The Key to a Healthy Relationship

Self-awareness starts with a simple but powerful shift in questioning.

Most of us are familiar with the now famous commercial: Jake, from State Farm. Jake (actor, Kevin Miles) is helping a married man (actor, Justin Campbell) get affordable insurance through State Farm in the middle of the night. His bathrobe-clad wife, (actress, Melanie Deanne Moore), grabs the phone from her husband’s shocked hand and with air quotes asks:

“What are you wearing, ‘Jake from State Farm?’”

The dumbfounded Jake answers honestly, “Uh, khakis.”

What is it about this commercial that we find funny? A wife’s assumption that her husband is getting stimulated by some form of infidelity when the audience knows he IS getting excited, but by State Farm’s insurance policy.

Off screen and unscripted, we make assumptions in our relationships. Those assumptions are based on our inner dialogue, our inner stories. The key to rewarding relationships, whether intimate or work-related, is self-awareness. 

But what does that mean? What does it mean to be self-aware of our inner dialogue and inner triggers? 

According to psychologist and author (INSIGHT), Tasha Eurich the key to self-awareness is a shift in questioning: Ask WHAT, not WHY.

So, if we were to take the wife who happens upon her husband at 3am talking in hushed tones to Jake from State Farm, her current inner dialogue seems to be assuming the worst. We can see this when she yanks the phone from her husband; we can hear it in her clipped, accusatory tone and her anger disguised as sarcasm. Her inner dialogue goes something like this:

“Why isn’t my husband in bed with me? Why doesn’t he love me?”

Instead, this fictional wife can ask empowering “what” questions such as:

“What is making my husband speak to someone in a hushed tone in the middle of the night? What can I learn from his body language? What can I learn from this moment? What can I learn about myself from my reaction?

The shift from “why” to “what” paves the way from victimhood to insight, from a sense of failure to a sense of purpose.
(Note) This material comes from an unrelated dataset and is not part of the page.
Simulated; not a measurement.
{"formula": "Y5Si3", "space_group": "P6_3/mcm", "property": "electron–phonon coupling and superconductivity", "method": {"name": "Harmonic phonons and their coupling to the electrons by linear response in r²SCAN, without spin–orbit coupling, and then the isotropic Eliashberg equations, with an assumed μ* of 0.13, the conventional value (arXiv:cond-mat/9604124), which we take at the phonons' root mean square energy", "program": "dft", "known_error": "In our tests on 39 superconductors it gave 0.3 to 5.5 times the measured transition temperature, and typically 1.3 times, on 20 its λ was typically 1.5 times the value inferred from experiment, and a few metals that hardly superconduct, or don't, got transitions of up to 12 K."}, "notes": ["The mesh of phonons stands for a supercell 13 Å wide. The electrons' smearing of 0.4 eV, with which the phonons were calculated, can hide a weak charge-density wave. For the sums over the Fermi surface, the phonons and their coupling were interpolated onto a much denser mesh.", "A transition temperature of zero means that none was found down to 0.1 K."], "caution": "Some of these results are doubtful; see the notes after them.", "values": {"electron_phonon_coupling_lambda": 0.3, "lambda_by_the_element_that_moves": {"Y": 0.22, "Si": 0.08}, "three_lowest_branches_share_of_lambda_percent": 26, "most_strongly_coupled_share_of_the_zone_that_gives_half_of_lambda_percent": 41, "superconducting_temperature_K": 0.0, "superconducting_temperature_at_other_mu_star_K": {"0.10": 0, "0.16": 0}, "superconducting_temperature_anisotropic_K": 0.0, "sommerfeld_coefficient_with_phonon_enhancement_mJ_per_K2_per_mol_of_formula_units": 13, "states_of_both_spins_at_fermi_level_per_eV_per_atom": 0.52, "plasma_energy_eV": 1.7, "root_mean_square_fermi_speed_1e6_m_per_s": 0.23, "coupling_weighted_logarithmic_mean_phonon_energy_meV": 13, "coupling_weighted_root_mean_square_phonon_energy_meV": 19, "lambda_times_mean_square_phonon_energy_meV2": 110, "phonon_energy_below_which_half_of_lambda_lies_meV": 14, "highest_phonon_energy_meV": 36}, "measured": ["Measured: Sommerfeld coefficient 2.77 mJ/(K²·mol of atoms) (low-temperature specific heat)."], "structure": {"cell": {"a": 8.455, "c": 6.399}, "sites": [["Y", "4d", "1/3", "2/3", 0], ["Y", "6g", 0.2436, 0, 0.25], ["Si", "6g", 0.6062, 0, 0.25]], "relaxed_in": "r²SCAN", "starting_structure": "a calculated one from the Materials Project"}, "ground_state": {"method": "r²SCAN", "program": "dft", "energy_above_hull_meV_per_atom": 0, "magnetic_order": "none"}, "notes_on_the_results": {"notes": ["With an eighth of the points on the mesh for the Fermi surface, λ comes out 2% lower. The full mesh's density of states is within 3% of the converged one. The phonons' own mesh wasn't refined.", "The remaining notes are on the crystal's structure and ground state.", "Learned potentials relaxed some other structures of this formula and put them higher, and DFT didn't calculate them, so one may still be lower."]}, "run_times": {"this_property": ["r²SCAN single point, 2 runs (16 atoms): 13 s (36 k-points) and 35 s (288 k-points) on 4 vCPUs (AMD EPYC).", "r²SCAN relaxation (16 atoms, 150 k-points, 2 steps): 11 s on 16 vCPUs (AMD EPYC).", "r²SCAN DFPT electron–phonon coupling with its ground state, Boltzmann resistivity and Eliashberg equations (16 atoms, 6×6×6 k-mesh, 2×2×2 q-mesh, 14×14×14 fine k- and q-mesh): 3.2 h on 60 vCPUs (Intel Xeon).", "Together these used 190 vCPU-hours."]}}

The most important relationship is the one we have with ourselves. So, it behooves us to understand ourselves and our reaction to others. Relationships offer a spiritual mirror to who we are. When we get into an argument with a loved one or a colleague, we are given the opportunity to learn who we are. When someone “rubs us the wrong way” or makes us feel uncomfortable, we need to ask, “What is this feeling trying to teach me?”

Asking WHAT instead of WHY fuels our growth, dispelling anxiety and depression while strengthening our inner compass. We can’t change others, but we can work on ourselves. And when we are in a place of greater self-awareness, our relationships become healthier.